We started doing some simple benchmarking of the planner on OS X and run into a
few issues. The idea was to report on the website which performance to expect on
which platform, and to a clearer idea if we should recommend some platform over
another. (In the past, we've occasionally warned people against using OS X For
benchmarking since the planner is essentially untested on that platform.)
Here's what I wrote about this in an email:
===========================================================================
[I wrote] a script for some very informal and anecdotal
benchmarking. To run it, just get the most recent code, ideally using a
clean clone, go to new-scripts, and run
$ ./run-calibration-test
This will probably take an hour or so. It'd be good to keep the machine
quiet while you're running this.
Alternatively, or rather additionally, it'd also be interesting to see
what happens if you run multiple instances of this in parallel, but I
fear currently they'd all need their own checkout since they will
clobber each other's temporary files. If you have k GB of RAM, don't run
more than k/2 instances in parallel.
The script will generate up to three log files (the third one only if
something goes wrong) named "calibration-test.*". I'd need those, as
well as the output of
$ hg identify
and
$ cat /proc/cpuinfo
(or if that doesn't exist on a Mac, whatever other info identifies your
CPU).
Once we're happy that everything went fine, it'd be good to put this
info up on the wiki. I'll contribute data for a bunch of Linux machines.
===========================================================================
Emil reported the following problems/bits of feedback (this is now a bit older,
so might no longer be current):
- The VAL Makefile didn't work out of the box because it linked statically.
This can be fixed the same way as with our own code.
- To get CPU info on the Mac, run /usr/sbin/system_profiler.
- "date" on OS X doesn't print nanoseconds, so the script's
'date +%s.%N' doesn't work. 'date +%s' does, but only has second resolution.
It further transpired that there were additional problems:
=============================================================================
some of the output looks weird, e.g. this:
> Testing lazy search with h^cea...
> Solving satellite/p30-HC-pfile10.pddl...
> Translator: [145.500s CPU, 90.416s wall-clock]
> Plan cost: 280
> Evaluated 4048 state(s).
> Search: 16.22s
> Peak memory: 778332 KB
> Elapsed wall-clock time: 125.000 seconds
> Plan valid
The line relating to the translator is strange because CPU time should
not exceed wall-clock time. (What that line suggests is that the
translator ran for a total of 90.416 seconds real-time and that during
that time it used the CPU for 145.5 seconds.)

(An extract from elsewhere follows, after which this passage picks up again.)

of the whole removal from this site, in eV", "methods_and_checks": ["A model of a step in thermal atomic layer etching. Materials and reagents are varied systematically, so this pair needn't be a known or workable etch. Each value is the energy of its equation's right side less the left, so a large positive one is a very unfavourable step. What isn't in square brackets is a gas. Each gas is the one written molecule, though some would condense or form dimers, as those of Al and Ga do strongly. Plane-wave PAW DFT, with no zero-point terms. Learned potentials proposed the structures, r²SCAN+rVV10 converged them, and any other method is a single point on those. RPBE has no dispersion term, so can put a state that dispersion binds, as it does a large adsorbed molecule, far too high. This sort missed our check against the temperatures at which chlorosilanes and TiCl₄ begin to etch fluoride powders, which tests only an order. Over 17 cases, the energy of an atom's whole removal from one flat face in r²SCAN+rVV10 put 28 of 38 like pairs (74%) in the measured order, where the mark was 75% and chance gives 50%. Those cases rest on seven slabs, and no other ligand or sort of surface was tested. With two or more ligands on the atom, one search alone can miss a far lower form. On matching slabs of Hf and Zr compounds, its summed uptakes agreed within about 0.2 eV for one ligand, but with more they differed by 0.6 to 1.5 eV in 10 of 38 pairs. With a deeper search on both, 10 of 64 pairs still differed by 0.5 to 3.0 eV."], "members": [{"member": "1", "note": "[surface] + CH₄ → [vacancy] + HfCl₃(CH₃) + HCl. Around the vacancy, 2 of the surface's own O have changed site. That state's energy includes this, on which the methods can differ much. With no ligand, this Hf can also come out onto the surface as HfCl₄, while O and Cl change sites, at no cost in r²SCAN+rVV10 (-0.04 eV). A first uptake in which it has moved includes that, and the other methods, which didn't calculate that bare form, probably differ mostly over it. Its own record lists a doubt.", "r²SCAN+rVV10": 3.61, "HSE06-D3(BJ)": 3.91, "rev-vdW-DF2": 2.81, "RPBE": -0.43, "ωB97M-V": 3.79}, {"member": "2", "note": "[surface] + 2 CH₄ → [vacancy] + HfCl₂(CH₃)₂ + 2 HCl. Around the vacancy, 2 of the surface's own O have changed site. That state's energy includes this, on which the methods can differ much. With no ligand, this Hf can also come out onto the surface as HfCl₄, while O and Cl change sites, at no cost in r²SCAN+rVV10 (-0.04 eV). A first uptake in which it has moved includes that, and the other methods, which didn't calculate that bare form, probably differ mostly over it. Its own record lists a doubt.", "r²SCAN+rVV10": 5.83, "HSE06-D3(BJ)": 6.08, "rev-vdW-DF2": 4.96, "RPBE": 1.69, "ωB97M-V": 5.95}, {"member": "3", "note": "[surface] + 3 CH₄ → [vacancy] + HfCl(CH₃)₃ + 3 HCl. Around the vacancy, 2 of the surface's own O have changed site. That state's energy includes this, on which the methods can differ much. With no ligand, this Hf can also come out onto the surface as HfCl₄, while O and Cl change sites, at no cost in r²SCAN+rVV10 (-0.04 eV). A first uptake in which it has moved includes that, and the other methods, which didn't calculate that bare form, probably differ mostly over it. Its own record lists a doubt.", "r²SCAN+rVV10": 8.17, "HSE06-D3(BJ)": 8.35, "rev-vdW-DF2": 7.22, "RPBE": 3.92, "ωB97M-V": 8.22}, {"member": "4", "note": "[surface] + 4 CH₄ → [vacancy] + Hf(CH₃)₄ + 4 HCl. Around the vacancy, 2 of the surface's own O have changed site. That state's energy includes this, on which the methods can differ much. With no ligand, this Hf can also come out onto the surface as HfCl₄, while O and Cl change sites, at no cost in r²SCAN+rVV10 (-0.04 eV). A first uptake in which it has moved includes that, and the other methods, which didn't calculate that bare form, probably differ mostly over it. Its own record lists a doubt.", "r²SCAN+rVV10": 10.61, "HSE06-D3(BJ)": 10.73, "rev-vdW-DF2": 9.57, "RPBE": 6.22, "ωB97M-V": 10.6}], "agreement": {"margin": 0.03, "all methods but RPBE": {"on_each_member's_sign": {"agree": 4, "disagree": 0}, "on_each_pair's_order": {"agree": 6, "disagree": 0}}, "all methods": {"on_each_member's_sign": {"agree": 3, "disagree": 1}, "on_each_pair's_order": {"agree": 6, "disagree": 0}}, "HSE06-D3(BJ) against r²SCAN+rVV10": {"on_each_member's_sign": {"agree": 4, "disagree": 0}, "on_each_pair's_order": {"agree": 6, "disagree": 0}, "mean_difference": 0.213, "mean_absolute_difference_as_percent_of_the_mean_size": 3.0, "mean_absolute_difference_in_changes_between_members_as_percent_of_their_mean_size": 2.6}, "rev-vdW-DF2 against r²SCAN+rVV10": {"on_each_member's_sign": {"agree": 4, "disagree": 0}, "on_each_pair's_order": {"agree": 6, "disagree": 0}, "mean_difference": -0.915, "mean_absolute_difference_as_percent_of_the_mean_size": 13.0, "mean_absolute_difference_in_changes_between_members_as_percent_of_their_mean_size": 3.4}, "ωB97M-V against r²SCAN+rVV10": {"on_each_member's_sign": {"agree": 4, "disagree": 0}, "on_each_pair's_order": {"agree": 6, "disagree": 0}, "mean_difference": 0.085, "mean_absolute_difference_as_percent_of_the_mean_size": 1.3, "mean_absolute_difference_in_changes_between_members_as_percent_of_their_mean_size": 2.7}, "RPBE against r²SCAN+rVV10": {"on_each_member's_sign": {"agree": 3, "disagree": 1}, "on_each_pair's_order": {"agree": 6, "disagree": 0}, "mean_difference": -4.21, "mean_absolute_difference_as_percent_of_the_mean_size": 59.6, "mean_absolute_difference_in_changes_between_members_as_percent_of_their_mean_size": 5.0}}}]}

=============================================================================
[...]
=============================================================================
There was a bug in Python a while ago where on some OSes os.times() was
off due to using a wrong multiplier internally. I remember that one well
because I was the one who reported it. Let me see if I can dig out
something relevant...
Here is the issue: http://bugs.python.org/issue1040026
=============================================================================
The Python bug was apparently present in Python 2.6.1, but fixed in 2.6.2 and
2.7. So it should be sufficient to require a sufficiently new Python version.
|